In three interconnected scenes, Hiroko Oyamada revisits the same set of characters at different junctures in their lives. In the back room of a pet store full of rare and exotic fish, old friends discuss dried shrimp and a strange new relationship. A couple who recently moved into a rustic home in the mountains discovers an unsettling solution to their weasel infestation. And a dinner party during a blizzard leads to a night in a room filled with aquariums and unpleasant dreams. Like Oyamada’s previous novels, Weasels in the Attic sets its sights on the overlooked aspects of contemporary Japanese society, and does so with a surreal sensibility that is entirely her own.

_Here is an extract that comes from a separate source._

0.8333, 0.0683], ["N", 0.5, 0.0, 0.0683], ["N", 0.6667, 0.3333, 0.0683], ["N", 0.8333, 0.6667, 0.0683], ["N", 0.8333, 0.1667, 0.0683], ["Ga", 0.0, 0.5, 0.1096], ["Ga", 0.1667, 0.8333, 0.1096], ["Ga", 0.0, 0.0, 0.1096], ["Ga", 0.1667, 0.3333, 0.1096], ["Ga", 0.3333, 0.6667, 0.1096], ["Ga", 0.3333, 0.1667, 0.1096], ["Ga", 0.5, 0.5, 0.1096], ["Ga", 0.6667, 0.8333, 0.1096], ["Ga", 0.5, 0.0, 0.1096], ["Ga", 0.6667, 0.3333, 0.1096], ["Ga", 0.8333, 0.6667, 0.1096], ["Ga", 0.8333, 0.1667, 0.1096], ["N", 0.1667, 0.6667, 0.1232], ["N", 0.3333, 1.0, 0.1232], ["N", 0.1667, 0.1667, 0.1232], ["N", 0.3333, 0.5, 0.1232], ["N", 0.5, 0.8333, 0.1232], ["N", 0.5, 0.3333, 0.1232], ["N", 0.6667, 0.6667, 0.1232], ["N", 0.8333, 1.0, 0.1232], ["N", 0.6667, 0.1667, 0.1232], ["N", 0.8333, 0.5, 0.1232], ["N", 0.0, 0.8333, 0.1232], ["N", 1.0, 0.3333, 0.1232], ["Ga", 0.1667, 0.6667, 0.1645], ["Ga", 0.3333, 1.0, 0.1645], ["Ga", 0.1667, 0.1667, 0.1645], ["Ga", 0.3333, 0.5, 0.1645], ["Ga", 0.5, 0.8333, 0.1645], ["Ga", 0.5, 0.3333, 0.1645], ["Ga", 0.6667, 0.6667, 0.1645], ["Ga", 0.8333, 1.0, 0.1645], ["Ga", 0.6667, 0.1667, 0.1645], ["Ga", 0.8333, 0.5, 0.1645], ["Ga", 0.0, 0.8333, 0.1645], ["Ga", 1.0, 0.3333, 0.1645], ["N", 0.0, 0.5, 0.178], ["N", 0.1667, 0.8333, 0.178], ["N", 0.0, 0.0, 0.178], ["N", 0.1667, 0.3333, 0.178], ["N", 0.3333, 0.6667, 0.178], ["N", 0.3333, 0.1667, 0.178], ["N", 0.5, 0.5, 0.178], ["N", 0.6667, 0.8333, 0.178], ["N", 0.5, 0.0, 0.178], ["N", 0.6667, 0.3333, 0.178], ["N", 0.8333, 0.6667, 0.178], ["N", 0.8333, 0.1667, 0.178], ["Ga", 0.0, 0.5, 0.2193], ["Ga", 0.1667, 0.8333, 0.2193], ["Ga", 0.0, 0.0, 0.2193], ["Ga", 0.1667, 0.3333, 0.2193], ["Ga", 0.3333, 0.6667, 0.2193], ["Ga", 0.3333, 0.1667, 0.2193], ["Ga", 0.5, 0.5, 0.2193], ["Ga", 0.6667, 0.8333, 0.2193], ["Ga", 0.5, 0.0, 0.2193], ["Ga", 0.6667, 0.3333, 0.2193], ["Ga", 0.8333, 0.6667, 0.2193], ["Ga", 0.8333, 0.1667, 0.2193], ["N", 0.1667, 0.6667, 0.2328], ["N", 0.3333, 1.0, 0.2328], ["N", 0.1667, 0.1667, 0.2328], ["N", 0.3333, 0.5, 0.2328], ["N", 0.5, 0.8333, 0.2328], ["N", 0.5, 0.3333, 0.2328], ["N", 0.6667, 0.6667, 0.2328], ["N", 0.8333, 1.0, 0.2328], ["N", 0.6667, 0.1667, 0.2328], ["N", 0.8333, 0.5, 0.2328], ["N", 0.0, 0.8333, 0.2328], ["N", 1.0, 0.3333, 0.2328], ["H", 0.3333, 1.0, 0.2543], ["H", 0.1667, 0.1667, 0.2543], ["H", 0.3333, 0.5, 0.2543], ["H", 0.5, 0.8333, 0.2543], ["H", 0.6667, 0.6667, 0.2543], ["H", 0.6667, 0.1667, 0.2543], ["H", 0.8333, 0.5, 0.2543], ["H", 0.0, 0.8333, 0.2543], ["H", 1.0, 0.3333, 0.2543], ["O", 0.6688, 0.294, 0.9608], ["Nb", 0.1698, 0.6864, 0.656], ["O", 0.9855, 0.5052, 0.9621], ["O", 0.357, 0.6634, 0.9607], ["O", 0.1613, 0.5693, 0.8513], ["O", 0.8157, 0.8816, 0.8365], ["O", 0.1662, 0.8065, 0.8138], ["La", 0.6704, 0.3954, 0.8195], ["La", 0.6427, 0.7642, 0.7962], ["O", 0.4115, 0.0673, 0.7521], ["La", 0.5714, 0.7014, 0.9358], ["La", 0.0554, 0.7846, 0.7117], ["La", 0.3498, 0.4467, 0.7687], ["O", 0.0029, 0.0212, 0.9622], ["O", 0.1463, 0.2424, 0.7531], ["O", 0.5675, 0.1582, 0.827], ["O", 0.5563, 0.4094, 0.7411], ["O", 0.8065, 0.9156, 0.6779], ["O", 0.0329, 0.5145, 0.6309], ["O", 0.8256, 0.152, 0.634], ["O", 0.9755, 0.8425, 0.8779], ["La", 0.671, 0.0199, 0.8503], ["O", 0.5488, 0.674, 0.7488], ["La", 0.3901, 0.7213, 0.7186], ["O", 0.8407, 0.6813, 0.9626], ["O", 0.8736, 0.182, 0.9603], ["O", 0.5139, 0.493, 0.6315], ["La", 0.1621, 0.5369, 0.9341], ["La", 0.8681, 0.3651, 0.6641], ["O", 0.016, 0.7156, 0.7594], ["La", 0.4954, 0.2409, 0.6534], ["O", 0.519, 0.6424, 0.8394], ["Nb", 0.576, 0.5523, 0.7143], ["O", 0.6715, 0.8916, 0.9627], ["O", 0.9082, 0.1855, 0.8415], ["O", 0.9586, 0.225, 0.6888], ["O", 0.8711, 0.0251, 0.9123], ["La", 0.6723, 0.0716, 0.9302], ["Nb", 0.0101, 0.1677, 0.9363], ["La", 0.1159, 0.572, 0.7994], ["La", 0.3435, 0.3842, 0.8416], ["O", 0.6385, 0.8115, 0.6295], ["O", 0.1783, 0.8186, 0.6301], ["O", 0.0264, 0.3113, 0.9089], ["O", 0.2361, 0.5864, 0.7565], ["O", 0.0054, 0.5762, 0.9033], ["O", 0.8436, 0.1578, 0.7477], ["O", 0.3562, 0.4449, 0.7165], ["La", 0.8169, 0.9458, 0.726], ["O", 0.3899, 0.9049, 0.8542], ["O", 0.1467, 0.1388, 0.9139], ["La", 0.9771, 0.8268, 0.7981], ["O", 0.1734, 0.33, 0.9586], ["O", 0.5933, 0.4637, 0.6828], ["O", 0.767, 0.6293, 0.7959], ["La", 0.3677, 0.3312, 0.9291], ["Nb", 0.3294, 0.0068, 0.9424], ["La", 0.6405, 0.1578, 0.7301], ["La", 0.7942, 0.4878, 0.9364], ["O", 0.1672, 0.3018, 0.6312], ["O", 0.3189, 0.665, 0.6344], ["O", 0.1824, 0.5426, 0.6851], ["O", 0.0641, 0.9923, 0.7114], ["La", 0.9765, 0.8484, 0.9298], ["O", 0.8908, 0.405, 0.7886], ["O", 0.4596, 0.385, 0.8035], ["La", 0.742, 0.7134, 0.6538], ["O", 0.4561, 0.1668, 0.9185], ["O", 0.6002, 0.9456, 0.7142], ["O", 0.2434, 0.9126, 0.9079], ["O", 0.5448, 0.3841, 0.8604], ["O", 0.8588, 0.4039, 0.7191], ["La", 0.6263, 0.9734, 0.66], ["O", 0.7058, 0.3654, 0.6304], ["O", 0.2891, 0.2158, 0.6772], ["O", 0.3102, 0.1448, 0.9631], ["La", 0.9348, 0.3851, 0.8702], ["O", 0.5772, 0.8687, 0.8972], ["La", 0.9572, 0.1875, 0.7897], ["O", 0.465, 0.9793, 0.9603], ["La", 0.1209, 0.7572, 0.8663], ["O", 0.2632, 0.813, 0.688], ["O", 0.9501, 0.9158, 0.6287], ["La", 0.053, 0.3712, 0.7243], ["O", 0.2348, 0.1395, 0.8502], ["La", 0.2842, 0.1809, 0.7243], ["La", 0.0101, 0.0619, 0.8682], ["O", 0.7039, 0.1896, 0.8842], ["O", 0.9891, 0.6446, 0.6724], ["La", 0.8048, 0.5125, 0.7539], ["O", 0.1821, 0.3918, 0.805], ["O", 0.1641, 0.8542, 0.9612], ["O", 0.874, 0.5571, 0.8478], ["O", 0.5721, 0.9231, 0.8026], ["La", 0.0312, 0.1006, 0.6609], ["La", 0.3974, 0.7014, 0.8698], ["La", 0.4026, 0.9801, 0.799], ["O", 0.8759, 0.9424, 0.776], ["La", 0.4317, 0.1261, 0.8707], ["O", 0.4961, 0.0417, 0.6307], ["La", 0.7403, 0.6643, 0.8639], ["La", 0.3325, 0.4681, 0.6618], ["O", 0.7383, 0.6558, 0.9106], ["O", 0.7791, 0.6789, 0.7191], ["O", 0.3682, 0.5312, 0.904], ["O", 0.5147, 0.4889, 0.9607], ["O", 0.5361, 0.6736, 0.6882], ["O", 0.629, 0.1869, 0.6823]]}, "structure_after_r2scan": {"lattice_angstrom": [[9.567, 5.524, 0.0], [-9.567, 5.524, 0.0], [0.0, 0.0, 47.375]], "sites_fractional": [["Ga", 0.0085, 0.5, 0.5927], ["Ga", 0.168, 0.8286, 0.5916], ["Ga", 0.9882, 0.9825, 0.5934], ["Ga", 0.1639, 0.3281, 0.5936], ["Ga", 0.3342, 0.6674, 0.5949], ["Ga", 0.3289, 0.1629, 0.5838], ["Ga", 0.4983, 0.4979, 0.5943], ["Ga", 0.6632, 0.8345, 0.5922], ["Ga", 0.4993, 0.0062, 0.5932], ["Ga", 0.6755, 0.3352, 0.593], ["Ga", 0.8367, 0.6656, 0.5846], ["Ga", 0.8323, 0.1635, 0.5955], ["N", 0.1706, 0.6652, 0.578], ["N", 0.3305, 0.9969, 0.5775], ["N", 0.1579, 0.1566, 0.5788], ["N", 0.3331, 0.4988, 0.58], ["N", 0.4962, 0.8355, 0.5793], ["N", 0.5011, 0.3313, 0.5795], ["N", 0.6668, 0.6647, 0.5791], ["N", 0.8316, 0.9982, 0.5789], ["N", 0.6699, 0.1682, 0.5788], ["N", 0.8398, 0.5, 0.5781], ["N", 0.0042, 0.8299, 0.5769], ["N", 0.9986, 0.3286, 0.5794], ["Ga", 0.1676, 0.6659, 0.5376], ["Ga", 0.3336, 0.9975, 0.5364], ["Ga", 0.1629, 0.1657, 0.5371], ["Ga", 0.3326, 0.5005, 0.5386], ["Ga", 0.4983, 0.8332, 0.5383], ["Ga", 0.5025, 0.3354, 0.5373], ["Ga", 0.665, 0.6669, 0.5371], ["Ga", 0.8328, 0.0008, 0.5381], ["Ga", 0.6679, 0.1663, 0.5382], ["Ga", 0.8349, 0.4983, 0.5367], ["Ga", 0.0025, 0.8351, 0.5362], ["Ga", 0.9989, 0.3318, 0.5384], ["N", 0.0, 0.5, 0.5239], ["N", 0.1667, 0.8333, 0.5239], ["N", 0.0, 0.0, 0.5239], ["N", 0.1667, 0.3333, 0.5239], ["N", 0.3333, 0.6667, 0.5239], ["N", 0.3333, 0.1667, 0.5239], ["N", 0.5, 0.5, 0.5239], ["N", 0.6667, 0.8333, 0.5239], ["N", 0.5, 0.0, 0.5239], ["N", 0.6667, 0.3333, 0.5239], ["N", 0.8333, 0.6667, 0.5239], ["N", 0.8333, 0.1667, 0.5239], ["Ga", 0.0, 0.5, 0.4826], ["Ga", 0.1667, 0.8333, 0.4826], ["Ga", 0.0, 0.0, 0.4826], ["Ga", 0.1667, 0.3333, 0.4826], ["Ga", 0.3333, 0.6667, 0.4826], ["Ga", 0.3333, 0.1667, 0.4826], ["Ga", 0.5, 0.5, 0.4826], ["Ga", 0.6667, 0.8333, 0.4826], ["Ga", 0.5, 0.0, 0.4826], ["Ga", 0.6667, 0.3333, 0.4826], ["Ga", 0.8333, 0.6667, 0.4826], ["Ga", 0.8333, 0.1667, 0.4826], ["N", 0.1667, 0.6667, 0.4691], ["N", 0.3333, 1.0, 0.4691], ["N", 0.1667, 0.1667, 0.4691], ["N", 0.3333, 0.5, 0.4691], ["N", 0.5, 0.8333, 0.4691], ["N", 0.5, 0.3333, 0.4691], ["N", 0.6667, 0.6667, 0.4691], ["N", 0.8333, 1.0, 0.4691], ["N", 0.6667, 0.1667, 0.4691], ["N", 0.8333, 0.5, 0.4691], ["N", 0.0, 0.8333, 0.4691], ["N", 1.0, 0.3333, 0.4691], ["Ga", 0.1667, 0.6667, 0.4278], ["Ga", 0.3333, 1.0, 0.4278], ["Ga", 0.1667, 0.1667, 0.4278], ["Ga", 0.3333, 0.5, 0.4278], ["Ga", 0.5, 0.8333, 0.4278], ["Ga", 0.5, 0.3333, 0.4278], ["Ga", 0.6667, 0.6667, 0.4278], ["Ga", 0.8333, 1.0, 0.4278], ["Ga", 0.6667, 0.1667, 0.4278], ["Ga", 0.8333, 0.5, 0.4278], ["Ga", 0.0, 0.8333, 0.4278], ["Ga", 1.0, 0.3333, 0.4278], ["N", 0.0, 0.5, 0.4143], ["N", 0.1667, 0.8333, 0.4143], ["N", 0.0, 0.0, 0.4143], ["N", 0.1667, 0.3333, 0.4143], ["N", 0.3333, 0.6667, 0.4143], ["N", 0.3333, 0.1667, 0.4143], ["N", 0.5, 0.5, 0.4143], ["N", 0.6667, 0.8333, 0.4143], ["N", 0.5, 0.0, 0.4143], ["N", 0.6667, 0.3333, 0.4143], ["N", 0.8333, 0.6667, 0.4143], ["N", 0.8333, 0.1667, 0.4143], ["Ga", 0.0, 0.5, 0.373], ["Ga", 0.1667, 0.8333, 0.373], ["Ga", 0.0, 0.0, 0.373], ["Ga", 0.1667, 0.3333, 0.373], ["Ga", 0.3333, 0.6667, 0.373], ["Ga", 0.3333, 0.1667, 0.373], ["Ga", 0.5, 0.5, 0.373], ["Ga", 0.6667, 0.8333, 0.373], ["Ga", 0.5, 0.0, 0.373], ["Ga", 0.6667, 0.3333, 0.373], ["Ga", 0.8333, 0.6667, 0.373], ["Ga", 0.8333, 0.1667, 0.373], ["N", 0.1667, 0.6667, 0.3595], ["N", 0.3333, 1.0, 0.3595], ["N", 0.1667, 0.1667, 0.3595], ["N", 0.3333, 0.5, 0.3595], ["N", 0.5, 0.8333, 0.3595], ["N", 0.5, 0.3333, 0.3595], ["N", 0.6667, 0.6667, 0.3595], ["N", 0.8333, 1.0, 0.3595], ["N", 0.6667, 0.1667, 0.3595], ["N", 0.8333, 0.5, 0.3595], ["N", 0.0, 0.8333, 0.3595], ["N", 1.0, 0.3333, 0.3595], ["H", 0.3333, 1.0, 0.3379], ["H", 0.1667, 0.1667, 0.3379], ["H", 0.3333, 0.5, 0.3379], ["H", 0.5, 0.8333, 0.3379], ["H", 0.6667, 0.6667, 0.3379], ["H", 0.6667, 0.1667, 0.3379], ["H", 0.8333, 0.5, 0.3379], ["H", 0.0, 0.8333, 0.3379], ["H", 1.0, 0.3333, 0.3379], ["Ga", 0.9958, 0.5018, 0.0004], ["Ga", 0.1639, 0.8353, 0.0], ["Ga", 0.9999, 0.0038, 0.0016], ["Ga", 0.1689, 0.3365, 0.9991], ["Ga", 0.3363, 0.6686, 0.9991], ["Ga", 0.3313, 0.1663, 0.0017], ["Ga", 0.5024, 0.4997, 0.9992], ["Ga", 0.6694, 0.8457, 0.0006], ["Ga", 0.4969, 0.9972, 0.0012], ["Ga", 0.6646, 0.3267, 0.9988], ["Ga", 0.8324, 0.6701, 0.0015], ["Ga", 0.8382, 0.1698, 0.0003], ["N", 0.1672, 0.6692, 0.0127], ["N", 0.3322, 1.0, 0.0142], ["N", 0.1674, 0.1709, 0.014], ["N", 0.3352, 0.5004, 0.0129], ["N", 0.4976, 0.8338, 0.0144], ["N", 0.501, 0.3323, 0.0132], ["N", 0.6647, 0.6721, 0.013], ["N", 0.8364, 0.0055, 0.015], ["N", 0.667, 0.1624, 0.0132], ["N", 0.8277, 0.4986, 0.0138], ["N", 0.0005, 0.837, 0.0142], ["N", 0.0033, 0.3378, 0.0134], ["Ga", 0.1672, 0.6671, 0.0542], ["Ga", 0.3332, 0.9997, 0.0551], ["Ga", 0.1667, 0.1678, 0.055], ["Ga", 0.3335, 0.4999, 0.0542], ["Ga", 0.4993, 0.833, 0.055], ["Ga", 0.5008, 0.3338, 0.0545], ["Ga", 0.6659, 0.6674, 0.0544], ["Ga", 0.8335, 0.0007, 0.0554], ["Ga", 0.6669, 0.1661, 0.0546], ["Ga", 0.8323, 0.4994, 0.0547], ["Ga", 0.0003, 0.8338, 0.0551], ["Ga", 0.0009, 0.3339, 0.0545], ["N", 0.0, 0.5, 0.0683], ["N", 0.1667, 0.8333, 0.0683], ["N", 0.0, 0.0, 0.0683], ["N", 0.1667, 0.3333, 0.0683], ["N", 0.3333, 0.6667, 0.0683], ["N", 0.3333, 0.1667, 0.0683], ["N", 0.5, 0.5, 0.0683], ["N", 0.6667, 0.8333, 0.0683], ["N", 0.5, 0.0, 0.0683], ["N", 0.6667, 0.3333, 0.0683], ["N", 0.8333, 0.6667, 0.0683], ["N", 0.8333, 0.1667, 0.0683], ["Ga", 0.0, 0.5, 0.1096], ["Ga", 0.1667, 0.8333, 0.1096], ["Ga", 0.0, 0.0, 0.1096], ["Ga", 0.1667, 0.3333, 0.1096], ["Ga", 0.3333, 0.6667, 0.1096], ["Ga", 0.3333, 0.1667, 0.1096], ["Ga", 0.5, 0.5, 0.1096], ["Ga", 0.6667, 0.8333, 0.1096], ["Ga", 0.5, 0.0, 0.1096], ["Ga", 0.6667, 0.3333, 0.1096], ["Ga", 0.8333, 0.6667, 0.1096], ["Ga", 0.8333, 0.1667, 0.1096], ["N", 0.1667, 0.6667, 0.1232], ["N", 0.3333, 1.0, 0.1232], ["N", 0.1667, 0.1667, 0.1232], ["N", 0.3333, 0.5, 0.1232], ["N", 0.5, 0.8333, 0.1232], ["N", 0.5, 0.3333, 0.1232], ["N", 0.6667, 0.6667, 0.1232], ["N", 0.8333, 1.0, 0.1232], ["N", 0.6667, 0.1667, 0.1232], ["N", 0.8333, 0.5, 0.1232], ["N", 0.0, 0.8333, 0.1232], ["N", 1.0, 0.3333, 0.1232], ["Ga", 0.1667, 0.6667, 0.1645], ["Ga", 0.3333, 1.0, 0.1645], ["Ga", 0.1667, 0.1667, 0.1645], ["Ga", 0.3333, 0.5, 0.1645], ["Ga", 0.5, 0.8333, 0.1645], ["Ga", 0.5, 0.3333, 0.1645], ["Ga", 0.6667, 0.6667, 0.1645], ["Ga", 0.8333, 1.0, 0.1645], ["Ga", 0.6667, 0.1667, 0.1645], ["Ga", 0.8333, 0.5, 0.1645], ["Ga", 0.0, 0.8333, 0.1645], ["Ga", 1.0, 0.3333, 0.1645], ["N", 0.0, 0.5, 0.178], ["N", 0.1667, 0.8333, 0.178], ["N", 0.0, 0.0, 0.178], ["N", 0.1667, 0.3333, 0.178], ["N", 0.3333, 0.6667, 0.178], ["N", 0.3333, 0.1667, 0.178], ["N", 0.5, 0.5, 0.178], ["N", 0.6667, 0.8333, 0.178], ["N", 0.5, 0.0, 0.178], ["N", 0.6667, 0.3333, 0.178], ["N", 0.8333, 0.6667, 0.178], ["N", 0.8333, 0.1667, 0.178], ["Ga", 0.0, 0.5, 0.2193], ["Ga", 0.1667, 0.8333, 0.2193], ["Ga", 0.0, 0.0, 0.2193], ["Ga", 0.1667, 0.3333, 0.2193], ["Ga", 0.3333, 0.6667, 0.2193], ["Ga", 0.3333, 0.1667, 0.2193], ["Ga", 0.5, 0.5, 0.2193],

As in Oyamada’s earlier novels, Weasels in the Attic lingers on the grotesqueries of everyday life with a subtle, deadpan humour.
The acclaimed author of The Factory and The Hole returns with this new installment that might be her strongest, most memorable work yet. Just like the last two titles, Weasels in the Attic is a thin book totaling less than 100 pages…The book simmers with eerie tension and bursts with unforgettable monologues.
Horrific and scary, while at the same time affirming and beautiful.
—The New Republic
Surreal and mesmerizing.
—Hilary Leichter, The New York Times
Nothing feels fixed; everything in the book might be a hallucination.